TASK REQUIREMENTS:
**1.** Check these statements against the text on the styles of a webpage, answering yes or no for each and quoting the exact words that decide it: (a) CSS is short for Cascading Style Sheets; (b) HTML tags themselves describe how their elements will look in the browser; (c) knowing about CSS is particularly essential for the data-programming domain.
**2.** List every HTML tag that the text on the styles of a webpage names, in order of appearance.

PAGE EXTRACT:
*** Begin section ***

The Styles of a Webpage

In the previous lesson, I advised you not to spend too much time trying to memorize HTML tags and attributes. Part of this is because it's easier just to learn as you go in tandem with the DevTools inspector. And part of it is because HTML tags themselves – whether it's <em> for italicized text, <b> for bold_, or even <small> for reduced-size font – do not actually describe what their corresponding elements will look like in the browser.

Instead, web browsers use another language, referred to as CSS, short for Cascading Style Sheets, to determine the visual appearance of HTML elements.

I'll repeat my previous advice: it's not worth memorizing the expansive syntax (CSS is a language, after all). But it is worth knowing the concept, and how to interactively explore and debug it with the Chrome DevTools.

Knowing about CSS isn't particularly essential for the data-programming domain, but it is extremely essential if you intend on publishing any kind of webpage.

*** End section ***

INPUT DATA:
*** Begin section ***

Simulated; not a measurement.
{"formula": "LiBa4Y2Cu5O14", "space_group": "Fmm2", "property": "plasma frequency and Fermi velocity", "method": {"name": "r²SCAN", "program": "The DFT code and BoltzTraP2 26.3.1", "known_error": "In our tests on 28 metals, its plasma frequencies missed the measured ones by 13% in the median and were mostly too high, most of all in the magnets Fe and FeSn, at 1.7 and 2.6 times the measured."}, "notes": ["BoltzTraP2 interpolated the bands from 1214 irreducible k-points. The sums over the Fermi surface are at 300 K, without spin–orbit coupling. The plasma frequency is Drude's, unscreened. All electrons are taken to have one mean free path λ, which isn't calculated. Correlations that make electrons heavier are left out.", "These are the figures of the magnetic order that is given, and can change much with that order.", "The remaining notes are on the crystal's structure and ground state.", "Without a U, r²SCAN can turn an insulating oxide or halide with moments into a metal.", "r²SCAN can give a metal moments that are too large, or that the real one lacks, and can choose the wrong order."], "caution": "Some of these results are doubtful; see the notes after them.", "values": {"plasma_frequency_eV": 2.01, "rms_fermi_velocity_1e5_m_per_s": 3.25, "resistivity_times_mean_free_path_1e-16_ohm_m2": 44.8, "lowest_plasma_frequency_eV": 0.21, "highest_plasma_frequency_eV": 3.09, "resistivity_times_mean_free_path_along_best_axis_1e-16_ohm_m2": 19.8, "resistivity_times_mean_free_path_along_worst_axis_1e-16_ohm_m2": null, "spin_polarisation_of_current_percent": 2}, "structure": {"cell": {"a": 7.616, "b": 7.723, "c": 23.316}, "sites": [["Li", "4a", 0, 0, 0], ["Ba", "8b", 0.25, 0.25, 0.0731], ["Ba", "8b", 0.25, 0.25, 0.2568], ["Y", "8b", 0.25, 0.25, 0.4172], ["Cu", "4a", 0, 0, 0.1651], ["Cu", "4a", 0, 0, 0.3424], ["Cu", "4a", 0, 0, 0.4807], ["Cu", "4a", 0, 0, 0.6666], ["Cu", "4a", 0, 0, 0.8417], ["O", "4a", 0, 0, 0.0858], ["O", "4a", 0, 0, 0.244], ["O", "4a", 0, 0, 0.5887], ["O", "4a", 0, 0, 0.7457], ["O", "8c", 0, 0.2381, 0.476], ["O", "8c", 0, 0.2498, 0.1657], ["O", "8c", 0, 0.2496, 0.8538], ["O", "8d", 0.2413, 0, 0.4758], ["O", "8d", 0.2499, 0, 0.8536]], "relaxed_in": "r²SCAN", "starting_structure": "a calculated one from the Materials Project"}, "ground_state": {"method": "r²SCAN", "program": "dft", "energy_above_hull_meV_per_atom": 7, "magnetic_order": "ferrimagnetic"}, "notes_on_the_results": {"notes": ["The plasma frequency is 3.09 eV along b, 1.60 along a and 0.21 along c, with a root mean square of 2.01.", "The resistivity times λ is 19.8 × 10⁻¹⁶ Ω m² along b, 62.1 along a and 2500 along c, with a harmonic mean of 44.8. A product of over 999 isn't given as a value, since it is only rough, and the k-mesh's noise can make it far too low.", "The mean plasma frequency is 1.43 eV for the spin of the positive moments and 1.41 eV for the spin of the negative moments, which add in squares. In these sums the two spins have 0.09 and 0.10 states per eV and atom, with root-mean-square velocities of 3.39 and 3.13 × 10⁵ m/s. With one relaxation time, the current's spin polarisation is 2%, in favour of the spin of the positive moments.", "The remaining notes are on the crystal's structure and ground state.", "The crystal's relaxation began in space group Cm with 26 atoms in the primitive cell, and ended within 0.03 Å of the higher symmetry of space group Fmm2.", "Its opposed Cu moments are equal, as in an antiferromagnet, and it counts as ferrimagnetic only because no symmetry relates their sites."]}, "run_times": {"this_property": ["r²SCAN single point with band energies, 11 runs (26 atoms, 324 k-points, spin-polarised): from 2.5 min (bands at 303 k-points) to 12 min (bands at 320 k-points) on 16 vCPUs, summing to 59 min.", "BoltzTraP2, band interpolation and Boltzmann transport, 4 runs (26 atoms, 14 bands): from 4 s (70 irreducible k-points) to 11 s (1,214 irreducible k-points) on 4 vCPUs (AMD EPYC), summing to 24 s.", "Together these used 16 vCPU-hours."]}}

*** End section ***
*** Begin section ***

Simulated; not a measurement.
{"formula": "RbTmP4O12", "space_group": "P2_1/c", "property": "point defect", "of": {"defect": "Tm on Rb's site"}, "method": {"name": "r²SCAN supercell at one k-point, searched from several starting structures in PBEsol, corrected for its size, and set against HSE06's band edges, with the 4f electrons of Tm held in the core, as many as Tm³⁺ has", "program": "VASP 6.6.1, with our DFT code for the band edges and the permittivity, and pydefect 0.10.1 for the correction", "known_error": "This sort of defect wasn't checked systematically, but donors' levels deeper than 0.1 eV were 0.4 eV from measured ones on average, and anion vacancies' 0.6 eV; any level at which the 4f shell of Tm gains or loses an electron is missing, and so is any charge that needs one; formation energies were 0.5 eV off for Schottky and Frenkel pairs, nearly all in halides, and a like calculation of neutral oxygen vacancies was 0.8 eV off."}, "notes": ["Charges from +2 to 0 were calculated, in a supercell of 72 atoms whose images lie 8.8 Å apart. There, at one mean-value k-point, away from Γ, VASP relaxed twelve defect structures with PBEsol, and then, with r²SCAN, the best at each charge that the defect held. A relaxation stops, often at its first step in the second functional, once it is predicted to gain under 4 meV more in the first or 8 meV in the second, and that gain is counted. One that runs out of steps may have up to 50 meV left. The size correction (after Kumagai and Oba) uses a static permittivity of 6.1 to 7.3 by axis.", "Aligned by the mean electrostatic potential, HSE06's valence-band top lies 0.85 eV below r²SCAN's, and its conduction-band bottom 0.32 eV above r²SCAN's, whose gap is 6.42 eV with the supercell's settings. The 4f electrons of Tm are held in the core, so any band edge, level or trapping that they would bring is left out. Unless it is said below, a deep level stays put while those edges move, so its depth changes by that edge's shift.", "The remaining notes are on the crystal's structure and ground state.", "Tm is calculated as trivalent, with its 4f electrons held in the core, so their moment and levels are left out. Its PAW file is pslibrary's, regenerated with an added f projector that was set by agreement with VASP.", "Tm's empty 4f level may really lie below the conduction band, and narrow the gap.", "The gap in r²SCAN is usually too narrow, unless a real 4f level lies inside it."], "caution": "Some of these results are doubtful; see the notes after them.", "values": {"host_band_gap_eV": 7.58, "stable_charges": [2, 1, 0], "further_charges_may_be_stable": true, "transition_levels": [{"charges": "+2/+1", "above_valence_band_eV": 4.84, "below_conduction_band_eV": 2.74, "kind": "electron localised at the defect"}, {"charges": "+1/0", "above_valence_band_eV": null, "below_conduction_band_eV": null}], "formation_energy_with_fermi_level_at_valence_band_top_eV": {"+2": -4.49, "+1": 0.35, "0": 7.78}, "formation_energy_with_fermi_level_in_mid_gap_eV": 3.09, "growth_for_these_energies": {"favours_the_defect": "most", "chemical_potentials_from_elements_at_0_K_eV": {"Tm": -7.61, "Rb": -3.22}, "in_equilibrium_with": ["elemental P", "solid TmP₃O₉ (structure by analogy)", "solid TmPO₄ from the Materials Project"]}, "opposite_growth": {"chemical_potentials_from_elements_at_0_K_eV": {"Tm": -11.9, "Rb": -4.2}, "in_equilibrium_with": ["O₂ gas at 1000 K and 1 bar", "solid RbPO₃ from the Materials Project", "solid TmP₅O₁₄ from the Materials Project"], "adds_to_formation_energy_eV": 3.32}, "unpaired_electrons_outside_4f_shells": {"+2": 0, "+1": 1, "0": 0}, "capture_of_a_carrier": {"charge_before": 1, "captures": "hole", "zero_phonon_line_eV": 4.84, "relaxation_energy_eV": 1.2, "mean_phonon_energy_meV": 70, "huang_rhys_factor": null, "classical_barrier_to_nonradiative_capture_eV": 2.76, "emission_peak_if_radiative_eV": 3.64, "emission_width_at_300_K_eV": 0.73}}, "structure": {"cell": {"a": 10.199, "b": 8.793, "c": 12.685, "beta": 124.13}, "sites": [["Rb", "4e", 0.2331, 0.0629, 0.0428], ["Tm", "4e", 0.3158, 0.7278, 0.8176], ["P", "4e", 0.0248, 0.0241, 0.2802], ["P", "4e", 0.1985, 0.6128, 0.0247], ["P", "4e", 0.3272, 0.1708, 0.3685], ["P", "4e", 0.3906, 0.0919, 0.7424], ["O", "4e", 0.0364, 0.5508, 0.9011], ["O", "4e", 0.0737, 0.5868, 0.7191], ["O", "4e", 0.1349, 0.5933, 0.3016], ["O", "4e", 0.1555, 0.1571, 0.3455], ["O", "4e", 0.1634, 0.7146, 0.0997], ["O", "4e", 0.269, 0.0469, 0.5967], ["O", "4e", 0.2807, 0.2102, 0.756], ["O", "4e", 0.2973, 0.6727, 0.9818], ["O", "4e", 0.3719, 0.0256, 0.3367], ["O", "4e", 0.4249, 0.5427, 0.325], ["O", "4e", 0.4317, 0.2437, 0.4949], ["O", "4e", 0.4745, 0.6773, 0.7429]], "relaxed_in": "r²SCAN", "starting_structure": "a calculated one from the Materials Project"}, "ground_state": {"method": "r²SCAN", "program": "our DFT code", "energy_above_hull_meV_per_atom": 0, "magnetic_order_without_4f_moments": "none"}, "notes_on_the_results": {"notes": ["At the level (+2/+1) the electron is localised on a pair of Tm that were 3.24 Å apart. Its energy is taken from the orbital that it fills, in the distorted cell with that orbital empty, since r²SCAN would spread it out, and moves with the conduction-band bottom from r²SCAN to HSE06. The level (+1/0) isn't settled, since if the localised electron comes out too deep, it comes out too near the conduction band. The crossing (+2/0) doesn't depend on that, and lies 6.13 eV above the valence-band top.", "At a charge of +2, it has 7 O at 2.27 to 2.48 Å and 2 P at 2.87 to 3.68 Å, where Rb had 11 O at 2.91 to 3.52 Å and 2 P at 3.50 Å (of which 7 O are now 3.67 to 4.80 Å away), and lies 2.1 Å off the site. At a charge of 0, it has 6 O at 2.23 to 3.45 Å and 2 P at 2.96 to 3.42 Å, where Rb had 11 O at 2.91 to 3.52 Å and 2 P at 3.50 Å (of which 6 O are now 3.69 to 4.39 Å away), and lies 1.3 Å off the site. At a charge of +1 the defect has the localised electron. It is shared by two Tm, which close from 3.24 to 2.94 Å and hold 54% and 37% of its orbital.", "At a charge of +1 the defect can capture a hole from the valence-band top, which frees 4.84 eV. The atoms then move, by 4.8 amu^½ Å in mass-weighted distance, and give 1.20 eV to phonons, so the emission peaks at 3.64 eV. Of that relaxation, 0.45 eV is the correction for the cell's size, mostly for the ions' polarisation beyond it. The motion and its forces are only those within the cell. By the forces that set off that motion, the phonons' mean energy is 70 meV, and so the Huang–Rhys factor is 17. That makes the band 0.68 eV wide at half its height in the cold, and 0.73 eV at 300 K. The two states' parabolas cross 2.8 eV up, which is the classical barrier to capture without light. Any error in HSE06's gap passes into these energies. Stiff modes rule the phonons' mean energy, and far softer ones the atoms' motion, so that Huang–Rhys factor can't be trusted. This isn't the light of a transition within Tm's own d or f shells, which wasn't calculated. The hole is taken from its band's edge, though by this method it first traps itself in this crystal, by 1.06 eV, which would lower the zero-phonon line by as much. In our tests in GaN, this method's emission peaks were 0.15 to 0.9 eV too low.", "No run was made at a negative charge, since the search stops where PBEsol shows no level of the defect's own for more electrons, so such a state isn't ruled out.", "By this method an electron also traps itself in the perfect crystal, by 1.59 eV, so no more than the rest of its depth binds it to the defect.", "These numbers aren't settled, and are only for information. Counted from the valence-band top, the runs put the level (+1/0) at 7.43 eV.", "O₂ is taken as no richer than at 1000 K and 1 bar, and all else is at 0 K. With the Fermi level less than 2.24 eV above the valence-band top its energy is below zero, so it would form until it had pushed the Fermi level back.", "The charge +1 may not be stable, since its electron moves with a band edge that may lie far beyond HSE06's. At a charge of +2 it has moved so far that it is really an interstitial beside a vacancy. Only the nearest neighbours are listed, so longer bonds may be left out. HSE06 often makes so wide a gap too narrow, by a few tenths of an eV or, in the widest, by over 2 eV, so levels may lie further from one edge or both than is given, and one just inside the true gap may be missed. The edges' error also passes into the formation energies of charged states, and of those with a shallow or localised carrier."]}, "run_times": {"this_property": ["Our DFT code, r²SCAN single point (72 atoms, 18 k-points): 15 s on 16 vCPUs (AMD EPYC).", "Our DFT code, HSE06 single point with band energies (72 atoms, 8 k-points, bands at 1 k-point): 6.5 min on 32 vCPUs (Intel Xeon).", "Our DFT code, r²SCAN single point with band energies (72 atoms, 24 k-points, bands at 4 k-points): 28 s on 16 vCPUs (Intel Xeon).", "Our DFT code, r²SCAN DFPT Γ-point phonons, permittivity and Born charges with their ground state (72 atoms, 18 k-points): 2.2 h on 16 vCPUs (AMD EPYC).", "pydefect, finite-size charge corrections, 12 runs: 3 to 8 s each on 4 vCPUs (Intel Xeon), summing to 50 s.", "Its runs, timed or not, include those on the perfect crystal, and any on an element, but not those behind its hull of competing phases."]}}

*** End section ***

ANSWERS TO THE EXERCISE:
**1.**
(a) Yes: "CSS, short for Cascading Style Sheets"
(b) No: "do not actually describe what their corresponding elements will look like in the browser"
(c) No: "Knowing about CSS isn't particularly essential for the data-programming domain"

**2.**
- <em>
- <b>
- <small>